Fahey’s work also shows up on a gem called Must Be Santa: The Rounder Christmas Album, which is an enjoyable hodgepodge of stuff from acoustic veterans like Fahey and David Grisman to rockers like George Thorogood and NRBQ to bluegrassers like Tony Trischka and The Johnson Mountain Boys. A treat. Thank God for Rounder Records.

So when is Ralph Towner going to put out a Christmas album?

4 replies »

  1. I bought Fahey’s “Of Rivers and Religion” album decades ago. It’s remained a mainstay in my library. Thanks for the tip of the Xmas CD. And thanks for this series.

  2. I can’t tell you how much I love “The New Possibility” (and most of Fahey’s work). Agreed: He’s an American original. Incidentally, there’s a sequel to this album that’s quite good as well.

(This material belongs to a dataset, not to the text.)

Estimates for ideal, clean interfaces

ML-estimated r2SCAN+rVV10 gives VB (111) with a NiAl (110) overlayer a work of separation of 3.63 J/m². ML-estimated r2SCAN+rVV10 gives BaTe (100) with a SrIn2P2 (0001) overlayer a work of separation of 0.77 J/m². ML-estimated r2SCAN+rVV10 predicts that YF3 (010) with a LiZn (110) overlayer (remark: this method failed a lab check: work of separation) has a work of separation of 0.71 J/m². ML-estimated r2SCAN+rVV10 gives Lu (0001) with a Pt2B (10-10) overlayer a work of separation of 4.67 J/m². ML-estimated r2SCAN+rVV10 gives Ba2PCl (10-14) with a Te2SO7 (010) overlayer a work of separation of 0.5 J/m². ML-estimated r2SCAN+rVV10 gives YGe3 (001) with a W2B (211) overlayer a work of separation of 3.26 J/m². ML-estimated r2SCAN+rVV10 gives Nb3B4 (001) with a Hf2S (10-12) overlayer a work of separation of 4.39 J/m². ML-estimated r2SCAN+rVV10 predicts that Sb2Te2Se (0001) with a HfW2 (111) overlayer (remark: this method failed a lab check: work of separation) has a work of separation of 2.67 J/m². ML-estimated r2SCAN+rVV10 predicts that P63/mmc Cd(0001) on P63/mmc Lu(0001) has a work of separation of 2.17 J/m². ML-estimated r2SCAN+rVV10 predicts that HfB2 (0001) with a Pd (110) overlayer has a work of separation of 5.78 J/m². ML-estimated r2SCAN+rVV10 gives CuPd (110) on top of LiF (001) (remark: this method failed a lab check: a work of adhesion's change between two substrates) a work of separation of 0.44 J/m². ML-estimated r2SCAN+rVV10 predicts that AuI (001) with a BaPd (010) overlayer (remark: this method failed a lab check: work of separation) has a work of separation of 1.26 J/m². ML-estimated r2SCAN+rVV10 predicts that Bi2Te3 (0001) with an Y2C (10-14) overlayer (remark: this method failed a lab check: work of separation) has a work of separation of 1.95 J/m². ML-estimated r2SCAN+rVV10 gives Ta3B2 (100) with a NbAs (101) overlayer a work of separation of 3.71 J/m². ML-estimated r2SCAN+rVV10 predicts that Ni3Ge (111) with a ZrB2 (0001) overlayer has a work of separation of 4.75 J/m². ML-estimated r2SCAN+rVV10 gives RhSi (100) with a NbIr3 (110) overlayer a work of separation of 4.49 J/m². ML-estimated r2SCAN+rVV10 predicts that Ca2Al2O5 (010) with a Ta5Ge3 (110) overlayer (remark: this method failed a lab check: work of separation) has a work of separation of 2.41 J/m². ML-estimated r2SCAN+rVV10 gives Al(111) on Ta2O5(100) (B-type pentoxide structure) (remark: this method failed a lab check: a work of adhesion's change between two substrates) a work of separation of 0.97 J/m². ML-estimated r2SCAN+rVV10 gives t-ZrO2 (101) with a Nb6C5 (11-1) overlayer (remark: this method failed a lab check: work of separation) a work of separation of 2 J/m². ML-estimated r2SCAN+rVV10 predicts that Ti5Si4 (100) with a Pt2Te3 (0001) overlayer has a work of separation of 1.73 J/m². ML-estimated r2SCAN+rVV10 predicts that P-3m1 Ti2O(10-10) on Fddd TiGe2(111) has a work of separation of 3.67 J/m². ML-estimated r2SCAN+rVV10 gives YP (100) with a Fe (110) overlayer a work of separation of 2.37 J/m². ML-estimated r2SCAN+rVV10 gives Hf5Al3N (10-10) with a SrMg (110) overlayer a work of separation of 2.01 J/m². ML-estimated r2SCAN+rVV10 predicts that TiAl (101) on top of Y2SiO5 (−111) (remark: this method failed a lab check: a work of adhesion's change between two substrates) has a work of separation of 1.47 J/m².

  3. thanks Denny. Fahey had this “Americana” period for a while there, and that’s one of the high points, as far as I’m concerned. Check out America and After the Ball. But Rivers is the best,m I thinnk–it’s right up there with Volume IV. He was just always messing around with all sorts of American music styles. Russ, it’s a bit complicated. The New Possibility CD has both the fist vinyl album (1968) and half the second (1975). There were also the 1982 album, which was a re-recording of 1968. And then there was the Popular Songs of Christmas, which was a new recording in 1983. Hah! And THEN there was The John Fahey Christmas Album from 1991, which had some other instrumentalists as well. I just mentioned the first because it was, well, the first one. And no one had ever done a Christmas album like it before. Lord, the man did love to play guitar, and he loved Christmas songs almost as much as he liked hymns.